As the brambles were cleared away, the shelter was fully revealed in its setting overlooking the lake.
This unique structure is more a work of art than a utility building and certainly not like anything you will find down at the local garden centre!


And inside, the view is even more fabulous. This is the larchlap ceiling and overall the impression is of being inside something in the realm of fantasy.

The shelter, showing the viewing window overlooking the lake.
As the day wore on, the brambles gradually disappeared as the space was reclaimed.

Today was also Melati’s last day working for the Northmoor Trust, as she is emigrating to Wales. Local people marked the occasion by presenting her with gift of a framed photograph of

Thrupp Lake.



Swans galore. There seemed to be more swans on the lake than anything else today. This large flotilla passed by the site during lunchtime.



One man and his dog, at work on the roof of the shelter.


Some flora and fauna noted on the day


Common wasp (Vespa vulgaris).

Box Bug (Gonocerus acuteangulatus)


Coot (many)

Mute swan (many, ~40)

Red Kite


Bramble/ Blackberry (Rubus fruticosus) (!)



Gonocerus acuteangulatus

This is the famous Red Data Book 1 Box Bug, that, until about 1990, was found in Britain exclusively in the immediate vicinity of Box Hill in Surrey.
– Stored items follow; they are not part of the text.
Relaxed structures from a DFT study of Cl on Se's site in free-standing monolayer WSe2 (2H) under 2% biaxial tension

They can include metastable forms and reference structures, such as a clean host or a free molecule. Learned potentials proposed many of the starting structures, and made any amorphous part.

A slab (ClSe71W36, net moment 1 μB), relaxed in rev-vdW-DF2:
108
Lattice="20.2228 0 0 -10.1114 17.5135 0 0 0 19" pbc="T T F"
Se 0 1.946 7.846
Se 6.742 1.95 7.849
Se 10.112 1.948 7.849
Se 3.376 1.957 7.836
Se 16.848 1.957 7.838
Se -1.697 4.863 7.837
Se 1.697 4.863 7.837
Se 8.428 4.868 7.849
Se 11.796 4.868 7.85
Se -3.374 7.782 7.85
Se -0.001 7.779 7.847
Se 3.374 7.782 7.849
Se 6.744 7.784 7.849
Se 13.479 7.784 7.85
Se -5.057 10.701 7.849
Se -1.686 10.701 7.846
Se 1.686 10.701 7.846
Se 5.058 10.702 7.848
Se 8.428 10.701 7.85
Se -3.372 13.621 7.846
Se 0 13.621 7.846
Se 3.372 13.622 7.846
Se 6.745 13.619 7.85
Se -8.433 16.531 7.838
Se -5.06 16.543 7.847
Se -1.686 16.542 7.846
Se 1.686 16.542 7.846
Se 5.06 16.543 7.848
Se 8.432 16.532 7.838
Se 13.482 1.95 7.85
Se 5.06 4.868 7.85
Se 15.163 4.868 7.852
Se 10.112 7.784 7.851
Se 11.796 10.7 7.85
Se -6.744 13.619 7.85
Se 10.112 13.617 7.852
W 3.356 0.01 9.495
W 6.739 0.001 9.501
W 10.111 0.001 9.503
W 13.483 0.001 9.502
W 16.867 0.01 9.496
W 1.705 2.93 9.484
W 5.054 2.922 9.506
W 8.427 2.923 9.505
W 11.796 2.923 9.505
W 15.17 2.921 9.508
W 18.518 2.929 9.485
W -0.001 5.82 9.494
W 3.372 5.835 9.506
W 6.744 5.84 9.507
W 10.111 5.839 9.507
W 13.479 5.84 9.508
W 16.852 5.835 9.507
W -1.686 8.754 9.501
W 1.686 8.755 9.501
W 5.059 8.756 9.505
W 8.427 8.756 9.507
W 11.796 8.756 9.508
W 15.163 8.756 9.506
W -3.371 11.675 9.503
W 0 11.673 9.501
W 3.371 11.675 9.503
W 6.743 11.673 9.505
W 10.111 11.672 9.508
W 13.48 11.672 9.506
W -5.057 14.595 9.502
W -1.687 14.595 9.501
W 1.687 14.596 9.501
W 5.058 14.595 9.502
W 8.429 14.595 9.508
W 11.794 14.595 9.508
W 10.112 17.492 9.484
Cl 0.002 1.947 11.023
Se 3.367 1.948 11.156
Se 6.742 1.946 11.158
Se 10.111 1.946 11.16
Se 13.48 1.946 11.159
Se 16.857 1.948 11.157
Se -1.684 4.86 11.156
Se 1.685 4.86 11.155
Se 5.059 4.867 11.162
Se 8.427 4.865 11.163
Se 11.795 4.866 11.164
Se 15.164 4.867 11.163
Se -3.371 7.785 11.16
Se 0 7.773 11.15
Se 3.371 7.785 11.158
Se 6.742 7.785 11.163
Se 10.111 7.784 11.164
Se 13.481 7.785 11.164
Se -5.055 10.703 11.16
Se -1.684 10.701 11.157
Se 1.685 10.701 11.157
Se 5.055 10.703 11.16
Se 8.426 10.701 11.164
Se 11.797 10.701 11.164
Se -6.74 13.621 11.159
Se -3.371 13.623 11.158
Se 0 13.621 11.156
Se 3.372 13.623 11.157
Se 6.74 13.621 11.16
Se 10.112 13.618 11.163
Se -8.429 16.544 11.155
Se -5.065 16.546 11.151
Se -1.687 16.541 11.157
Se 1.686 16.541 11.158
Se 5.065 16.546 11.152
Se 8.429 16.544 11.156

Relaxed surfaces of AgGe2Te3 (Immm)

Miller indices refer to the conventional cell with roughly a = 4.2 Å, b = 5.9 Å, c = 12.6 Å. A slab's termination, or an adsorbate's site, needn't be the most stable one. Unless it was free, the lattice is the bulk crystal's, which may come from another functional.

A (103) slab (3 Ag, 6 Ge and 9 Te atoms), relaxed in RPBE:
18
Lattice="5.9573 0 0 -2.9787 9.0351 0 0 0 20.502" pbc="T T F"
Te 2.795 0.056 6.955
Te 2.879 6.102 7.084
Ag 2.879 3.018 7.172
Te -0.096 3.161 7.163
Ge 0.095 6.175 7.446
Ge -2.894 8.883 7.384
Ge -0.062 3.15 10.015
Te -0.002 6.111 10.208
Te 0 0.08 10.251
Ag 2.979 0.08 10.251
Te 2.981 3.084 10.294
Ge 3.041 6.044 10.486
Ge -0.085 0.311 13.118
Ge 2.884 3.019 13.056
Te 3.075 6.034 13.339
Ag 0.1 6.177 13.33
Te 0.099 3.093 13.418
Te 3.163 0.104 13.547

A (103) slab with O added as an adsorbate (6 Ag, 12 Ge, 1 O and 18 Te atoms), relaxed in RPBE with the first 24 atoms held:
37
Lattice="2.9787 9.0351 0 -11.9146 0 0 0 0 20.502" pbc="T T F"
Te -9.12 0.056 5.705
Te -3.163 0.056 5.705
Te -9.035 6.102 5.834
Te -3.078 6.102 5.834
Ag -9.036 3.018 5.922
Ag -3.078 3.018 5.922
Te -6.054 3.161 5.913
Te -0.096 3.161 5.913
Ge -8.851 8.883 6.134
Ge -2.894 8.883 6.134
Ge -5.862 6.175 6.196
Ge 0.095 6.175 6.196
Ge -6.02 3.15 8.765
Ge -0.062 3.15 8.765
Ag -8.936 0.08 9.001
Te -5.957 0.08 9.001
Ag -2.979 0.08 9.001
Te 0 0.08 9.001
Te -8.934 3.084 9.044
Te -2.976 3.084 9.044
Te -5.959 6.111 8.958
Te -0.002 6.111 8.958
Ge -8.873 6.044 9.236
Ge -2.916 6.044 9.236
Ge -0.543 0.435 11.753
Ge -5.986 0.541 11.82
Ge -9 2.972 11.822
Ge -2.997 3.199 11.8
Ag -5.73 6.297 12.02
Te -2.847 6.033 12.109
Ag 0.202 6.124 12.098
Te -5.72 3.208 12.158
Te -8.73 6.104 12.218
Te 0.155 3.036 12.277
Te -0.106 8.994 12.252
Te -8.571 0.338 12.5
O -8.515 8.166 12.547

A (103) slab with O2H added as an adsorbate (6 Ag, 12 Ge, 1 H, 2 O and 18 Te atoms), relaxed in RPBE with the first 24 atoms held:
39
Lattice="2.9787 9.0351 0 -11.9146 0 0 0 0 20.502" pbc="T T F"
Te -9.12 0.056 5.705
Te -3.163 0.056 5.705
Te -9.035 6.102 5.834
Te -3.078 6.102 5.834
Ag -9.036 3.018 5.922
Ag -3.078 3.018 5.922
Te -6.054 3.161 5.913
Te -0.096 3.161 5.913
Ge -8.851 8.883 6.134
Ge -2.894 8.883 6.134
Ge -5.862 6.175 6.196
Ge 0.095 6.175 6.196
Ge -6.02 3.15 8.765
Ge -0.062 3.15 8.765
Ag -8.936 0.08 9.001
Te -5.957 0.08 9.001
Ag -2.979 0.08 9.001
Te 0 0.08 9.001
Te -8.934 3.084 9.044
Te -2.976 3.084 9.044
Te -5.959 6.111 8.958
Te -0.002 6.111 8.958
Ge -8.873 6.044 9.236
Ge -2.916 6.044 9.236
Ge -9.02 2.835 11.833
Ge -3.028 3.029 11.776
Ge -6.019 0.478 11.877
Ag -5.792 6.3 12.017
Te -5.805 3.198 12.146
Te -2.824 5.89 12.106
Ag 0.135 6.064 12.123
Te -8.839 6.375 12.114
Te 0.119 3.04 12.192
Te -3.044 0.003 12.252
Ge -0.344 0.136 12.604
Te -8.639 0.161 12.552
O -8.955 8.858 14.44
O -0.67 0.895 15.212
H 0.119 1.346 15.573

A (103) slab (6 Ag, 12 Ge and 18 Te atoms), relaxed in RPBE with the first 24 atoms held:
36
Lattice="2.9787 9.0351 0 -11.9146 0 0 0 0 20.502" pbc="T T F"
Te -9.12 0.056 5.705
Te -3.163 0.056 5.705
Te -9.035 6.102 5.834
Te -3.078 6.102 5.834
Ag -9.036 3.018 5.922
Ag -3.078 3.018 5.922
Te -6.054 3.161 5.913
Te -0.096 3.161 5.913
Ge -8.851 8.883 6.134
Ge -2.894 8.883 6.134
Ge -5.862 6.175 6.196
Ge 0.095 6.175 6.196
Ge -6.02 3.15 8.765
Ge -0.062 3.15 8.765
Ag -8.936 0.08 9.001
Te -5.957 0.08 9.001
Ag -2.979 0.08 9.001
Te 0 0.08 9.001
Te -8.934 3.084 9.044
Te -2.976 3.084 9.044
Te -5.959 6.111 8.958
Te -0.002 6.111 8.958
Ge -8.873 6.044 9.236
Ge -2.916 6.044 9.236
Ge -0.121 0.212 11.833
Ge -9.04 3.003 11.809
Ge -3.056 3.049 11.788
Ge -6.043 0.371 11.866
Ag -5.834 6.253 12.042
Te -2.899 5.974 12.095
Ag 0.107 6.131 12.079
Te -8.803 6.206 12.091
Te -5.818 3.117 12.156
Te 0.113 3.133 12.152
Te -2.805 0.055 12.323
Te -8.74 0.206 12.397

After centuries of this confined existence, which made it one of the rarest creatures in the country, at about that time, it inexplicably decided to branch out into new territories (and diets) and it is now turning up over all of Southern England where it has been found on variety of plants, including hawthorn, buckthorn, yew and plum, as well as its original host plant, Box (Buxus sempervirens). It was first seen in Radley in 2008, and has been recorded every year since then. This one was found and photographed inside the shelter, where it was found wandering over a bag apparently looking for somewhere to hide.